Tuesday, June 4, 2013

Bottom Job


  It is December, I have 180 days to go before our loosely scheduled departure to the Caribbean. I'm just plugging away at what seems as a never ending list of projects for our boat "Mirador". It has been 10 years since it's last haul-out! A boat kept in saltwater should be hauled out every 2 to 3 years. She was in better shape than I thought... well, for the most part. I was planning to service the thru-hulls and seacocks, but Neptune had a different idea. As I started to fiddle with the first one, it simply snapped right off! Man, if had tried that while the boat was in the water I would have ended up like that little Dutch boy that found a leak in the dam...plugging the leak with my finger til someone rescued me!
This is Mirador...the morning after, no makeup. I still love her!
For some reason sailboats do not get electrically grounded. That is to say when all metal parts are wired back to a common zinc so that you don't get galvanic corrosion. All of my thru-hulls will now have to be replaced. Sounds pretty straight forward right?? Well think again. All the hoses were hard and stiff and cramped up in tight spaces with no room to maneuver. Some of these hoses are 1 1/2" diameter, it's like wrestling an anaconda  with rigamortis. Well I decided to hire a poor grunt to take the brunt of the punishment. I have bigger fish to fry.
Modifying my semi-skeg rudder.

Well you shouldn't read beauty magazines or boating magazines for that matter. Why, because they make you feel bad about what you have or don't have, like six-pack abs or a skeg-hung rudder. The abs were just too ambitious so lets talk about that rudder. Mirador had a semi-skeg rudder (this is when the rudder just hangs with no support at the bottom), but I always admired the strength of skeg hung rudders that other cruising boats had. Modifying this feature would be a major undertaking, but I didn't know it at the time (I say this a lot) so off I go. It all started 5 years ago while Mirador was still in her slip at the marina. I was able to remove the rudder while she was still in the water. The first step was to find a new rudder post that would extend through the rudder and out the bottom. I was shocked at the price of stainless steel, not so much when I'm trying to sell it as when I'm trying to buy it.
The new rudder post cost about a grand...one thousand dollars. I'm lucky my best Friend owns a welding shop so the welding part's somewhat financially painless. To not go too far off course, it took me a few weeks to fabricate a new rudder to accept a skeg shoe. I installed the new rudder while she was still in the slip and there she sat until this haul-out.
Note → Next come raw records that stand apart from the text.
Relaxed structures: CdTe

Biaxial strain was applied to CdTe in the (0001) plane. Positive strain is tensile. The atoms and the rest of the lattice relaxed, so that the only stress is the imposed one.

CdTe (P63mc), -0.8% biaxial strain in the (0001) plane, relaxed in PBEsol (GPAW):
{"group": "P6_3mc", "cell": {"a": 4.532, "c": 7.541}, "sites": [["Cd", "2b", "1/3", "2/3", 0.4982], ["Te", "2b", "1/3", "2/3", 0.1268]]}

CdTe (P63mc), +0.8% biaxial strain in the (0001) plane, relaxed in PBEsol (GPAW):
{"group": "P6_3mc", "cell": {"a": 4.606, "c": 7.447}, "sites": [["Cd", "2b", "1/3", "2/3", 0.5011], ["Te", "2b", "1/3", "2/3", 0.1239]]}

CdTe (P63mc), +1.6% biaxial strain in the (0001) plane, relaxed in PBEsol (GPAW):
{"group": "P6_3mc", "cell": {"a": 4.642, "c": 7.402}, "sites": [["Cd", "2b", "1/3", "2/3", 0.5025], ["Te", "2b", "1/3", "2/3", 0.1225]]}

CdTe (P63mc), +1.6% biaxial strain in the (0001) plane, other dimensions held, relaxed in PBEsol (GPAW):
{"group": "P6_3mc", "cell": {"a": 4.642, "c": 7.493}, "sites": [["Cd", "2b", "1/3", "2/3", 0.5013], ["Te", "2b", "1/3", "2/3", 0.1237]]}

Relaxed structures: GaAs5Se6Te3

Biaxial strain was applied to GaAs5Se6Te3 in the (0001) plane. Positive strain is tensile. Indices refer to the conventional cell of the ordered crystal (P3m1). The atoms and the rest of the lattice relaxed, so that the only stress is the imposed one.

GaAs5Se6Te3 (P3m1), relaxed in r2SCAN+D3(BJ) (VASP):
{"group": "P3m1", "cell": {"a": 3.858, "c": 28.243}, "sites": [["As", "1a", 0, 0, 0.401], ["As", "1a", 0, 0, 0.5999], ["As", "1b", "1/3", "2/3", 0.265], ["As", "1c", "2/3", "1/3", 0.7357], ["As", "1c", "2/3", "1/3", 0.9328], ["Ga", "1b", "1/3", "2/3", 0.0683], ["Se", "1a", 0, 0, 0.215], ["Se", "1a", 0, 0, 0.786], ["Se", "1b", "1/3", "2/3", 0.4514], ["Se", "1b", "1/3", "2/3", 0.8832], ["Se", "1c", "2/3", "1/3", 0.1107], ["Se", "1c", "2/3", "1/3", 0.5497], ["Te", "1a", 0, 0, 0], ["Te", "1b", "1/3", "2/3", 0.6679], ["Te", "1c", "2/3", "1/3", 0.3332]]}

GaAs5Se6Te3 (P3m1), relaxed in rev-vdW-DF2 (Quantum ESPRESSO):
{"group": "P3m1", "cell": {"a": 3.909, "c": 27.769}, "sites": [["As", "1a", 0, 0, 0.4032], ["As", "1a", 0, 0, 0.5984], ["As", "1b", "1/3", "2/3", 0.2635], ["As", "1c", "2/3", "1/3", 0.7378], ["As", "1c", "2/3", "1/3", 0.9306], ["Ga", "1b", "1/3", "2/3", 0.0696], ["Se", "1a", 0, 0, 0.2121], ["Se", "1a", 0, 0, 0.7897], ["Se", "1b", "1/3", "2/3", 0.4551], ["Se", "1b", "1/3", "2/3", 0.8791], ["Se", "1c", "2/3", "1/3", 0.1136], ["Se", "1c", "2/3", "1/3", 0.5466], ["Te", "1a", 0, 0, 0.9993], ["Te", "1b", "1/3", "2/3", 0.668], ["Te", "1c", "2/3", "1/3", 0.3336]]}

GaAs5Se6Te3 (P3m1), -3% biaxial strain in the (0001) plane, relaxed in r2SCAN+D3(BJ) (VASP):
{"group": "P3m1", "cell": {"a": 3.742, "c": 29.12}, "sites": [["As", "1a", 0, 0, 0.3998], ["As", "1a", 0, 0, 0.6005], ["As", "1b", "1/3", "2/3", 0.2651], ["As", "1c", "2/3", "1/3", 0.7351], ["As", "1c", "2/3", "1/3", 0.9342], ["Ga", "1b", "1/3", "2/3", 0.0681], ["Se", "1a", 0, 0, 0.2151], ["Se", "1a", 0, 0, 0.7853], ["Se", "1b", "1/3", "2/3", 0.45], ["Se", "1b", "1/3", "2/3", 0.8843], ["Se", "1c", "2/3", "1/3", 0.1106], ["Se", "1c", "2/3", "1/3", 0.5504], ["Te", "1a", 0, 0, 0.0011], ["Te", "1b", "1/3", "2/3", 0.6678], ["Te", "1c", "2/3", "1/3", 0.3326]]}

GaAs5Se6Te3 (P3m1), -3% biaxial strain in the (0001) plane, relaxed in rev-vdW-DF2 (Quantum ESPRESSO):
{"group": "P3m1", "cell": {"a": 3.792, "c": 28.766}, "sites": [["As", "1a", 0, 0, 0.402], ["As", "1a", 0, 0, 0.5992], ["As", "1b", "1/3", "2/3", 0.2641], ["As", "1c", "2/3", "1/3", 0.7369], ["As", "1c", "2/3", "1/3", 0.9319], ["Ga", "1b", "1/3", "2/3", 0.0691], ["Se", "1a", 0, 0, 0.213], ["Se", "1a", 0, 0, 0.7885], ["Se", "1b", "1/3", "2/3", 0.4536], ["Se", "1b", "1/3", "2/3", 0.8803], ["Se", "1c", "2/3", "1/3", 0.1128], ["Se", "1c", "2/3", "1/3", 0.5476], ["Te", "1a", 0, 0, 0.9999], ["Te", "1b", "1/3", "2/3", 0.6678], ["Te", "1c", "2/3", "1/3", 0.3334]]}

GaAs5Se6Te3 (P3m1), -1.5% biaxial strain in the (0001) plane, relaxed in r2SCAN+D3(BJ) (VASP):
{"group": "P3m1", "cell": {"a": 3.8, "c": 28.696}, "sites": [["As", "1a", 0, 0, 0.4004], ["As", "1a", 0, 0, 0.6002], ["As", "1b", "1/3", "2/3", 0.2652], ["As", "1c", "2/3", "1/3", 0.7353], ["As", "1c", "2/3", "1/3", 0.9335], ["Ga", "1b", "1/3", "2/3", 0.0681], ["Se", "1a", 0, 0, 0.2152], ["Se", "1a", 0, 0, 0.7855], ["Se", "1b", "1/3", "2/3", 0.4507], ["Se", "1b", "1/3", "2/3", 0.8838], ["Se", "1c", "2/3", "1/3", 0.1106], ["Se", "1c", "2/3", "1/3", 0.5501], ["Te", "1a", 0, 0, 0.0006], ["Te", "1b", "1/3", "2/3", 0.6678], ["Te", "1c", "2/3", "1/3", 0.333]]}

GaAs5Se6Te3 (P3m1), -1.5% biaxial strain in the (0001) plane, relaxed in rev-vdW-DF2 (Quantum ESPRESSO):
{"group": "P3m1", "cell": {"a": 3.851, "c": 28.264}, "sites": [["As", "1a", 0, 0, 0.4026], ["As", "1a", 0, 0, 0.5989], ["As", "1b", "1/3", "2/3", 0.2638], ["As", "1c", "2/3", "1/3", 0.7375], ["As", "1c", "2/3", "1/3", 0.9311], ["Ga", "1b", "1/3", "2/3", 0.0691], ["Se", "1a", 0, 0, 0.2126], ["Se", "1a", 0, 0, 0.7892], ["Se", "1b", "1/3", "2/3", 0.4544], ["Se", "1b", "1/3", "2/3", 0.8795], ["Se", "1c", "2/3", "1/3", 0.1129], ["Se", "1c", "2/3", "1/3", 0.5473], ["Te", "1a", 0, 0, 0.9995], ["Te", "1b", "1/3", "2/3", 0.6681], ["Te", "1c", "2/3", "1/3", 0.3335]]}

GaAs5Se6Te3 (P3m1), +1.5% biaxial strain in the (0001) plane, relaxed in r2SCAN+D3(BJ) (VASP):
{"group": "P3m1", "cell": {"a": 3.916, "c": 27.752}, "sites": [["As", "1a", 0, 0, 0.4018], ["As", "1a", 0, 0, 0.5994], ["As", "1b", "1/3", "2/3", 0.2648], ["As", "1c", "2/3", "1/3", 0.7362], ["As", "1c", "2/3", "1/3", 0.932], ["Ga", "1b", "1/3", "2/3", 0.0685], ["Se", "1a", 0, 0, 0.2147], ["Se", "1a", 0, 0, 0.7866], ["Se", "1b", "1/3", "2/3", 0.4524], ["Se", "1b", "1/3", "2/3", 0.8825], ["Se", "1c", "2/3", "1/3", 0.111], ["Se", "1c", "2/3", "1/3", 0.5491], ["Te", "1a", 0, 0, 0.9995], ["Te", "1b", "1/3", "2/3", 0.6679], ["Te", "1c", "2/3", "1/3", 0.3336]]}

GaAs5Se6Te3 (P3m1), +1.5% biaxial strain in the (0001) plane, relaxed in rev-vdW-DF2 (Quantum ESPRESSO):
{"group": "P3m1", "cell": {"a": 3.968, "c": 27.258}, "sites": [["As", "1a", 0, 0, 0.4035], ["As", "1a", 0, 0, 0.5979], ["As", "1b", "1/3", "2/3", 0.2628], ["As", "1c", "2/3", "1/3", 0.7383], ["As", "1c", "2/3", "1/3", 0.9302], ["Ga", "1b", "1/3", "2/3", 0.0703], ["Se", "1a", 0, 0, 0.2113], ["Se", "1a", 0, 0, 0.7904], ["Se", "1b", "1/3", "2/3", 0.4556], ["Se", "1b", "1/3", "2/3", 0.8788], ["Se", "1c", "2/3", "1/3", 0.1144], ["Se", "1c", "2/3", "1/3", 0.546], ["Te", "1a", 0, 0, 0.9992], ["Te", "1b", "1/3", "2/3", 0.668], ["Te", "1c", "2/3", "1/3", 0.3334]]}

GaAs5Se6Te3 (P3m1), +3% biaxial strain in the (0001) plane, relaxed in r2SCAN+D3(BJ) (VASP):
{"group": "P3m1", "cell": {"a": 3.974, "c": 27.23}, "sites": [["As", "1a", 0, 0, 0.4024], ["As", "1a", 0, 0, 0.5988], ["As", "1b", "1/3", "2/3", 0.2643], ["As", "1c", "2/3", "1/3", 0.7367], ["As", "1c", "2/3", "1/3", 0.9315], ["Ga", "1b", "1/3", "2/3", 0.0693], ["Se", "1a", 0, 0, 0.2141], ["Se", "1a", 0, 0, 0.7873], ["Se", "1b", "1/3", "2/3", 0.4531], ["Se", "1b", "1/3", "2/3", 0.8821], ["Se", "1c", "2/3", "1/3", 0.1117], ["Se", "1c", "2/3", "1/3", 0.5483], ["Te", "1a", 0, 0, 0.9993], ["Te", "1b", "1/3", "2/3", 0.6678], ["Te", "1c", "2/3", "1/3", 0.3336]]}

GaAs5Se6Te3 (P3m1), +3% biaxial strain in the (0001) plane, relaxed in rev-vdW-DF2 (Quantum ESPRESSO):
{"group": "P3m1", "cell": {"a": 4.027, "c": 26.734}, "sites": [["As", "1a", 0, 0, 0.4038], ["As", "1a", 0, 0, 0.5974], ["As", "1b", "1/3", "2/3", 0.262], ["As", "1c", "2/3", "1/3", 0.7389], ["As", "1c", "2/3", "1/3", 0.9297], ["Ga", "1b", "1/3", "2/3", 0.071], ["Se", "1a", 0, 0, 0.2104], ["Se", "1a", 0, 0, 0.7912], ["Se", "1b", "1/3", "2/3", 0.4561], ["Se", "1b", "1/3", "2/3", 0.8784], ["Se", "1c", "2/3", "1/3", 0.1151], ["Se", "1c", "2/3", "1/3", 0.5454], ["Te", "1a", 0, 0, 0.999], ["Te", "1b", "1/3", "2/3", 0.6682], ["Te", "1c", "2/3", "1/3", 0.3332]]}

GaAs5Se6Te3 (P3m1), +3% biaxial strain in the (0001) plane, other dimensions held, relaxed in r2SCAN+D3(BJ) (VASP):
{"group": "P3m1", "cell": {"a": 3.974, "c": 28.234}, "sites": [["As", "1a", 0, 0, 0.4011], ["As", "1a", 0, 0, 0.6004], ["As", "1b", "1/3", "2/3", 0.2667], ["As", "1c", "2/3", "1/3", 0.7346], ["As", "1c", "2/3", "1/3", 0.9328], ["Ga", "1b", "1/3", "2/3", 0.0671], ["Se", "1a", 0, 0, 0.218], ["Se", "1a", 0, 0, 0.7836], ["Se", "1b", "1/3", "2/3", 0.4502], ["Se", "1b", "1/3", "2/3", 0.8851], ["Se", "1c", "2/3", "1/3", 0.1083], ["Se", "1c", "2/3", "1/3", 0.5515], ["Te", "1a", 0, 0, 0.9989], ["Te", "1b", "1/3", "2/3", 0.6675], ["Te", "1c", "2/3", "1/3", 0.3341]]}

GaAs5Se6Te3 (P3m1), +3% biaxial strain in the (0001) plane, other dimensions held, relaxed in rev-vdW-DF2 (Quantum ESPRESSO):
{"group": "P3m1", "cell": {"a": 4.027, "c": 27.769}, "sites": [["As", "1a", 0, 0, 0.4035], ["As", "1a", 0, 0, 0.5996], ["As", "1b", "1/3", "2/3", 0.2653], ["As", "1c", "2/3", "1/3", 0.7375], ["As", "1c", "2/3", "1/3", 0.9296], ["Ga", "1b", "1/3", "2/3", 0.0675], ["Se", "1a", 0, 0, 0.2153], ["Se", "1a", 0, 0, 0.788], ["Se", "1b", "1/3", "2/3", 0.454], ["Se", "1b", "1/3", "2/3", 0.88], ["Se", "1c", "2/3", "1/3", 0.1102], ["Se", "1c", "2/3", "1/3", 0.5493], ["Te", "1a", 0, 0, 0.9971], ["Te", "1b", "1/3", "2/3", 0.6685], ["Te", "1c", "2/3", "1/3", 0.3346]]}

This the new profile being epoxied into place.

Well, is not like I've really done this type of work before, but I've had to build a lot of things where I really didn't know how I was going to get the job done when I started. So, I have sort of developed a knack for assessing my objective and figuring out a way to get there. With this particular project I figured if I could establish the profile I wanted I could just build up to it. And so I cut my profile out of a thick sheet of fiberglass, then I cut a deep groove the hull where it would fit in, nice and deep. It had to be an integral part of the hull.

Here, I'm building the skeg around the shoe to accept the rudder post.

After everything was glassed in solid I filled the void with canned foam.

My belt sander was just what the doctor ordered for sanding the foam into shape.

After the foam was shaped I glassed everything up to the hull with plenty of overlap. I just kept fitting and removing the rudder again and again through out the whole process.
Layer by layer the new skeg became a part of the boat.

I also shortened the rudder a bit so that if I did hit ground the keel would hit first. Notice how tall the keel is compared to the painter.

And here's the finished product...finished being more of a state-of-mind than anything else. you could never tell the boat was modified.

Here I am with Marie, you'd think I'd lose weight after soo much hard work? There is no justice in this world! My daughter says we look like the number 10 when we're together...she's up for adoption.
In all it took 17 days to do all the work. I worked all day, every day. By the end of it I was just numb to the aches and pains. I could have stayed a little longer but the boatyard was closing for Chirstmas and I wouldn't be allowed to work. They would however continue to charge me for having my boat there so it was time to wrap it up.